You can create an open Ning network which anyone can join; you can reserve approval of those who join; or you can make it invitation only. You can have a network all by yourself if you want. (BTW, I have a network of which I’m the only member. Can anyone think of any reason other than dreadful unpopularity why I’d deliberately set that up?)

Ning hosts your network free as well. That means they run it on their computers, use their storage (up to five gigabytes), and their Internet connection (also with limits) on your behalf. They do messy things like backups and system upgrades. Currently there are over 118,000 social networks hosted by Ning, according to the company, although some, of course, are dormant or very small like mine. Impressive growth since the company was founded in late 2004.

How can they do this? Why do they do this? Easy: like many Internet services, Ning’s free service is supported by ads which Ning sells. All the ads I’ve seen are Google ads which is yet one more illustration of Google’s success in enabling others to get ad revenue without an advertising sales force.
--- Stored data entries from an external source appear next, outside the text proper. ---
Rough figures, taken from calculations and perturbed at random.

[approximate HSE06 with spin–orbit coupling] The valence band offset (Hg0.5625Mg0.4375Se relative to MgSe0.5Te0.5) for the HgMgSe (Hg fraction 0.5625)–MgSeTe (Te fraction 0.5) heterointerface, strained to GaSb (110) is about 0.0 eV.
Checked the approximate r2SCAN+rVV10 with HSE06 band edges conduction band offset (Bi2SiO5 relative to PtP2) for Bi2SiO5(100) on a PtP2(110) substrate and got 0.21 eV.
Within the approximate r2SCAN+rVV10 approximation, the interfacial work of separation for an AcH2(111)/CaAgAs(10-10) stack (remark: this method failed a lab check: work of separation) takes the value 2.11 J m⁻².
The approximate r²SCAN number for the maximum E_saddle among steps that move the dopant of vacancy-assisted diffusion of substitutional phosphorus on germanium sites in Ge (doubly negative, unpaired electrons: 1) (remark: At the lowest form or the saddle a carrier is only weakly bound, and spreads over much of the supercell) is 0.83 eV.
With exchange and correlation described by approximate r²SCAN, the impurity energy at the interface relative to the Si interior for Na as an interstitial at the interface of Si0.75Ge0.25 on Si(110) (1.19×10¹⁴ per cm²) (remark: the alloy is an ordered stand-in) is about -0.18 eV.
For B for Ge in plane 1 (site 5, with 4 Ti and 2 Ge as neighbours) at a contact of amorphous Ti0.50(Si,Ge)0.50 on Si0.5Ge0.5, wide sample 9, the segregation energy relative to the bulk expected from approximate HSE06 with spin–orbit coupling is about 0.20 eV.
Density functional theory with approximate HSE puts the charge-state transition level (+/3+) under the CBM for Sn on Ga's site next to a vacancy of O in InGaZnO4 (P2/m, an ordered alloy) at about 2.36 eV.
Modelling the (V_Ga–Mg_Ga) defect complex in β-Ga2O3 (No. 12) (remark: Mg_Ga–v_Ga(0) can rearrange into a lower defect; Mg_Ga–v_Ga can rearrange into a lower defect; v_Ga can rearrange into a lower defect) with approximate HSE, one finds that the binding energy Eb (isolated defects minus complex) for neutral pair from neutral constituents is 0.3 eV.
The metastable charge-state transition level (2+/3+) under the CBM that approximate HSE assigns to the N_O defect in zircon-type ZrSiO4 is 5.52 eV.
In the approximate r²SCAN description of interstitial tin (Sn_i) diffusion in rhombohedral YOF (net charge 0) (remark: The r2SCAN search in the smaller supercell gave a path whose top lies 0.5 eV above this path's highest saddle in that same cell; In r2SCAN another form that isn't compact lies up to 0.6 eV below the one that the barrier counts from; In r2SCAN the search met a form with two or more host atoms on other elements' sites, 2.4 eV under the path's top; The lowest form's or the saddle's largest moves, in the smaller cell and then in HSE06, add up to over 0.8 Å, so HSE06's value is less sure), the 2D migration barrier in the (0 0 1) plane is 0.77 eV.
The conduction band offset (SnS relative to In2Se3-oct) for the 2D heterostructure SnS/In2Se3-oct (remark: unreliable, as it has next to no gap), according to approximate r2SCAN+rVV10 with HSE06 band edges, is about 1.96 eV.
As for a Σ9(114) grain boundary in Cu, second form, with S in hole 2, the segregation energy per defect with approximate r²SCAN comes out at -0.32 eV.
For the lowest energy found relative to the nearest-neighbour configuration for defects 4.57 Å apart in charge state 0 for the (Li_Zn–Cl_O) defect complex in ZnO (zinc oxide), the approximate r²SCAN value is about 0.42 eV.
Checked the approximate r²SCAN rigid work of separation for a Pd3Ta/a-Al2O3 gate stack (remark: a learned potential made the glass) and got about 1.59 J m⁻².

Calculated results with some random noise added

At the approximate HSE06 level, the Ag_Zn-Al_Zn complex in zinc-blende ZnS shows a complex binding energy, Ag_Zn(0) + Al_Zn(+1) → Ag_Zn–Al_Zn(+1) of 0.16 eV.
According to approximate HSE06, a F_i interstitial beside Ga substituting for Si in SiGe, ordered as zinc blende (the real alloy is random) (remark: Ga_Si–F_i(0) can rearrange into a lower defect; Ga_Si–F_i can rearrange into a lower defect; F_i(+1) can rearrange into a lower defect; F_i can rearrange into a lower defect) has a binding energy (positive if they attract) (Fermi level at the valence band's top) of 0.61 eV.
According to approximate HSE06, carbon at a silicon site paired with a S_O substitution in alpha-quartz SiO2 in P3221 (remark: C_Si–S_O can rearrange into a lower defect; the host may rearrange around C_Si–S_O(+2)) has a binding energy of the pair in charge state +2 of 1.84 eV.
At the approximate HSE06 level, the first-neighbour pair formed by substitutional Be on the Ga site and the Ca_Ga substitutional defect in wurtzite GaN in P63mc shows an energy released by the reaction Be_Ga(-1) + Ca_Ga(0) → Be_Ga–Ca_Ga(-1) of 0.7 eV.
According to approximate HSE06, the Al_Y-H_i complex in cubic Y2O3 has an energy lowering upon pairing, Al_Y(0) + H_i(+1) → Al_Y–H_i(+1) of 0.98 eV.
According to approximate HSE06, substitutional Ti on the Hf sublattice beside C on the O site in HfO2 in Pca21 has an energy released by the reaction C_O(-2) + Ti_Hf(-2) → C_O–Ti_Hf(-4) of -0.57 eV.
According to approximate HSE06, gallium on the aluminum site next to silicon replacing an aluminum atom in θ-Al2O3 has a stabilization energy of the pair in Ga_Al(0) + Si_Al(-1) → Ga_Al–Si_Al(-1) of 0.75 eV.
At the approximate HSE06 level, the Na_Cu-H_i pair in Cu2O in Pn-3m shows an energy lowering upon pairing, Na_Cu(0) + H_i(0) → Na_Cu–H_i(0) of 0.18 eV.
At the approximate HSE06 level, Y substituting for Zr and substitutional La on the Hf site on neighbouring sites in HfZrO4 in Pc (an ordered alloy) shows a binding energy for La_Hf(-1) + Y_Zr(-1) → La_Hf–Y_Zr(-2) of -0.58 eV.
At the approximate HSE06 level, germanium substituting for silicon next to a tellurium atom occupying a silicon site in Si-I shows an association energy for Ge_Si(0) + Te_Si(0) → Ge_Si–Te_Si(0) of -0.2 eV.
At the approximate HSE06 level, one Nb atom in place of a host Mo atom directly beside a vacant Mo site in 2H-MoS2 (remark: Nb_Mo–v_Mo(-3) may not be converged) shows a binding energy of the pair in charge state -3 of -0.72 eV.
At the approximate HSE06 level, a complex of substitutional Ga on the Si site and substitutional Si on the C site at nearest-neighbour separation in 4H-SiC (remark: Ga_Si–Si_C(+1) can rearrange into a lower defect; Ga_Si–Si_C can rearrange into a lower defect) shows a binding energy (positive if they attract) (Ga_Si(0) + Si_C(+1) → Ga_Si–Si_C(+1)) of 1.36 eV.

Estimated by a model fitted to DFT

ML-predicted r²SCAN+rVV10 gives the 4H SiC(0001)B/rhombohedral MgPSe3(0001) interface an interface separation energy of 0.6 J/m2. ML-predicted r²SCAN+rVV10 gives Pnnm RuAs2(101) on Fm-3m GeTe(100) an interface separation energy of 1.7 J/m2. ML-predicted r²SCAN+rVV10 gives the orthorhombic ZrSi2(021)/tetragonal TaO2(110) interface an interface separation energy of 1.5 J/m2. ML-predicted r²SCAN+rVV10 predicts that the cubic Pd3Sn(111)/hexagonal Pm(0001) interface has an interface separation energy of 3.1 J/m2. ML-predicted r²SCAN+rVV10 gives the orthorhombic Y4C5(010)/hexagonal HfB2(0001) interface an interface separation energy of 4.4 J/m2. ML-predicted r²SCAN+rVV10 gives Pm-3m ScPt3(111) on R-3m Y2C(0001) an interface separation energy of 3.7 J/m2. ML-predicted r²SCAN+rVV10 gives the cubic Ta(111)/trigonal CaZn2P2(0001) interface (remark: this method failed a lab check: work of separation) an interface separation energy of 3.1 J/m2. ML-predicted r²SCAN+rVV10 predicts that the cubic HfW2(111)/rhombohedral B6O(0001) interface (remark: this method failed a lab check: work of separation) has an interface separation energy of 5.6 J/m2. ML-predicted r²SCAN+rVV10 predicts that the hexagonal ZnO(10-10)/orthorhombic GdGaO3(110) interface has an interface separation energy of 1.9 J/m2. ML-predicted r²SCAN+rVV10 gives the orthorhombic CaSnO3(010)/tetragonal BiOCl(001) interface an interface separation energy of 0.6 J/m2. ML-predicted r²SCAN+rVV10 gives P63mc AlN(11-20) on R-3c RhF3(01-12) an interface separation energy of 2.6 J/m2. ML-predicted r²SCAN+rVV10 gives the cubic FeNi3(100)/tetragonal Zr3GeO8(001) interface (remark: this method failed a lab check: work of separation) an interface separation energy of 2.3 J/m2. ML-predicted r²SCAN+rVV10 gives the hexagonal CuS(0001)/hexagonal TaSi2(10-10) interface an interface separation energy of 2.6 J/m2. ML-predicted r²SCAN+rVV10 gives the tetragonal Hf3Te2(001)/cubic HfO2(111) interface (remark: this method failed a lab check: work of separation) an interface separation energy of 0.4 J/m2. ML-predicted r²SCAN+rVV10 predicts that the hexagonal NbSe2(0001)/cubic K3OI(110) interface (remark: this method failed a lab check: work of separation) has an interface separation energy of 0.4 J/m2. ML-predicted r²SCAN+rVV10 predicts that the hexagonal Co(10-11)/cubic GeTe(100) interface (remark: this method failed a lab check: work of separation) has an interface separation energy of 2.2 J/m2. ML-predicted r²SCAN+rVV10 predicts that the tetragonal TiSb2(101)/cubic GaAs(110) interface (remark: this method failed a lab check: work of separation) has an interface separation energy of 0.9 J/m2. ML-predicted r²SCAN+rVV10 gives the hexagonal GaN(10-10)/orthorhombic RuAs2(010) interface an interface separation energy of 1.8 J/m2. ML-predicted r²SCAN+rVV10 predicts that the orthorhombic CuSe2(010)/cubic NaBr(110) interface (remark: this method failed a lab check: work of separation) has an interface separation energy of 0.2 J/m2. ML-predicted r²SCAN+rVV10 predicts that Fm-3m LaSb(100) on Cmc21 K2S3(010) (remark: this method failed a lab check: work of separation) has an interface separation energy of 0.5 J/m2. ML-predicted r²SCAN+rVV10 predicts that the cubic PdAs2(110)/cubic SrZrO3(110) interface (remark: this method failed a lab check: work of separation) has an interface separation energy of 1.2 J/m2. ML-predicted r²SCAN+rVV10 predicts that a film of Pt(001) on fluorite-structured CoSi2(110) (remark: this method has passed no lab check, and failed one on pairs that react) has a work of interfacial separation per unit area of 4.7 J/m2. ML-predicted r²SCAN+rVV10 gives the orthorhombic CaZrO3(100)/tetragonal BaTiO3(110) interface an interface separation energy of 2.7 J/m2. ML-predicted r²SCAN+rVV10 gives the tetragonal Mo2N(100)/orthorhombic YGe(001) interface an interface separation energy of 2.2 J/m2. ML-predicted r²SCAN+rVV10 gives the tetragonal HfO2(101)/trigonal La2O2Se(0001) interface an interface separation energy of 1.6 J/m2. ML-predicted r²SCAN+rVV10 predicts that the orthorhombic Cr3C2(001)/cubic ThGe(100) interface has an interface separation energy of 3.2 J/m2. ML-predicted r²SCAN+rVV10 predicts that the cubic Ir(110)/cubic TmNiSb(110) interface (remark: this method failed a lab check: work of separation) has an interface separation energy of 3.7 J/m2. ML-predicted r²SCAN+rVV10 gives a film of TiAl(101) on rutile-structured RuO2(110) (remark: this method has passed no lab check, and failed one on pairs that react) a work of interfacial separation per unit area of 4.6 J/m2. ML-predicted r²SCAN+rVV10 gives the tetragonal NbRu(101)/tetragonal CuBSe2(101) interface (remark: this method failed a lab check: work of separation) an interface separation energy of 2.6 J/m2. ML-predicted r²SCAN+rVV10 gives the cubic Mo3Ga(110)/TaN(10-10) (P-6m2) interface an interface separation energy of 3.3 J/m2. ML-predicted r²SCAN+rVV10 predicts that the cubic BaNbO3(111)/rhombohedral NaBiO3(0001) interface (remark: this method failed a lab check: work of separation) has an interface separation energy of 6.9 J/m2. ML-predicted r²SCAN+rVV10 gives the hexagonal Tc(10-11)/tetragonal CoPt(101) interface an interface separation energy of 4.8 J/m2.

Machine-learning estimates, not calculations

Cd(0001)–rock salt-type KCl(110) interface
functional: ML-predicted r2SCAN+rVV10
remark: this method failed a lab check: a work of adhesion's change between two substrates
ideal work of separation (W_sep): 0.37 J m⁻²

β′-NbRu(101)/CaCu5-type ThIr5(0001) stack
functional: ML-predicted r2SCAN+rVV10
separation work: 5.75 J m⁻²

bcc Ra(100)/FeB-type ZrGe(110) stack
functional: ML-predicted r2SCAN+rVV10
separation work: 1.37 J m⁻²

cubic Ta3Al2C(110)/cubic Mg2Sn(110) stack
functional: ML-predicted r2SCAN+rVV10
remark: this method failed a lab check: work of separation
separation work: 2.14 J m⁻²

hexagonal CuS(0001)/orthorhombic AuSn4(010) stack
functional: ML-predicted r2SCAN+rVV10
separation work: 0.87 J m⁻²

marcasite-type NiSb2(010)/cubic YIr2(110) stack
functional: ML-predicted r2SCAN+rVV10
separation work: 2.84 J m⁻²

orthorhombic CaTiO3(100)/tetragonal Cu2CdSnS4(001) stack
functional: ML-predicted r2SCAN+rVV10
separation work: 0.47 J m⁻²

Pm-3m HfRu(111) on Cmcm NiB(111)
functional: ML-predicted r2SCAN+rVV10
separation work: 4.34 J m⁻²

cubic NbO(100)/orthorhombic V3B4(110) stack
functional: ML-predicted r2SCAN+rVV10
separation work: 5 J m⁻²

I41/amd MoB(001) on P4/nmm ZrSiS(001)
functional: ML-predicted r2SCAN+rVV10
separation work: 1.04 J m⁻²

α-V3S(101)/CsCl-type NdZn(111) stack
functional: ML-predicted r2SCAN+rVV10
separation work: 2.82 J m⁻²

tetragonal CuAl2(101)/β-Mo2N(101) stack
functional: ML-predicted r2SCAN+rVV10
separation work: 4.4 J m⁻²

Ti(0001) on MoN(0001) (δ-MoN structure)
functional: ML-predicted r2SCAN+rVV10
remark: this method has passed no lab check, and failed one on pairs that react
ideal work of separation (W_sep): 5.88 J m⁻²

trigonal SiTe2(0001)/orthorhombic HfSi(001) stack
functional: ML-predicted r2SCAN+rVV10
separation work: 1.84 J m⁻²

hexagonal Ti(0001)/tetragonal CoGa3(111) stack
functional: ML-predicted r2SCAN+rVV10
separation work: 3.79 J m⁻²

fcc Th(100)/cubic RhSi(100) stack
functional: ML-predicted r2SCAN+rVV10
separation work: 3.23 J m⁻²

Machine-learning estimates, not calculations

ML-estimated r2SCAN+rVV10 gives monoclinic TaAs2(20-1)/rock-salt CdO(100) (remark: this method failed a lab check: work of separation) a work of separation of 0.99 J/m². ML-estimated r2SCAN+rVV10 predicts that cubic YPt3(100)/cubic YSe(100) has a work of separation of 3.35 J/m².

Eventually, with enough page views to offer and enough information about the viewers of these pages, Ning may decide to cut out the middleman and sell ads directly; but, meanwhile, they’re part of Google’s growth.

Also like other Internet services, Ning also has a paid version: if you want to run your own ads (and keep the money) or don’t want any ads at all, they’ll host your social network for just $19.95/month. For slight additional monthly fees you can get more storage and bandwidth and you can use your own web address instead of something.ning.com.

If your organization doesn’t yet have an online presence or has just a minimal, non-interactive website, this is an alternative you should consider. It’ll cost you many thousands of dollars (and may be worth it depending on what you’re doing and the professional who helps you) to get a professionally designed website without Ning. Hosting is also not usually free. In theory there’s a risk that Ning could go under financially and take your website with them but that’s a very small risk; they’re both well-funded and well-founded (co-founder is Marc Andreessen, co-author of the Mosaic browser and founder of a few successful companies since).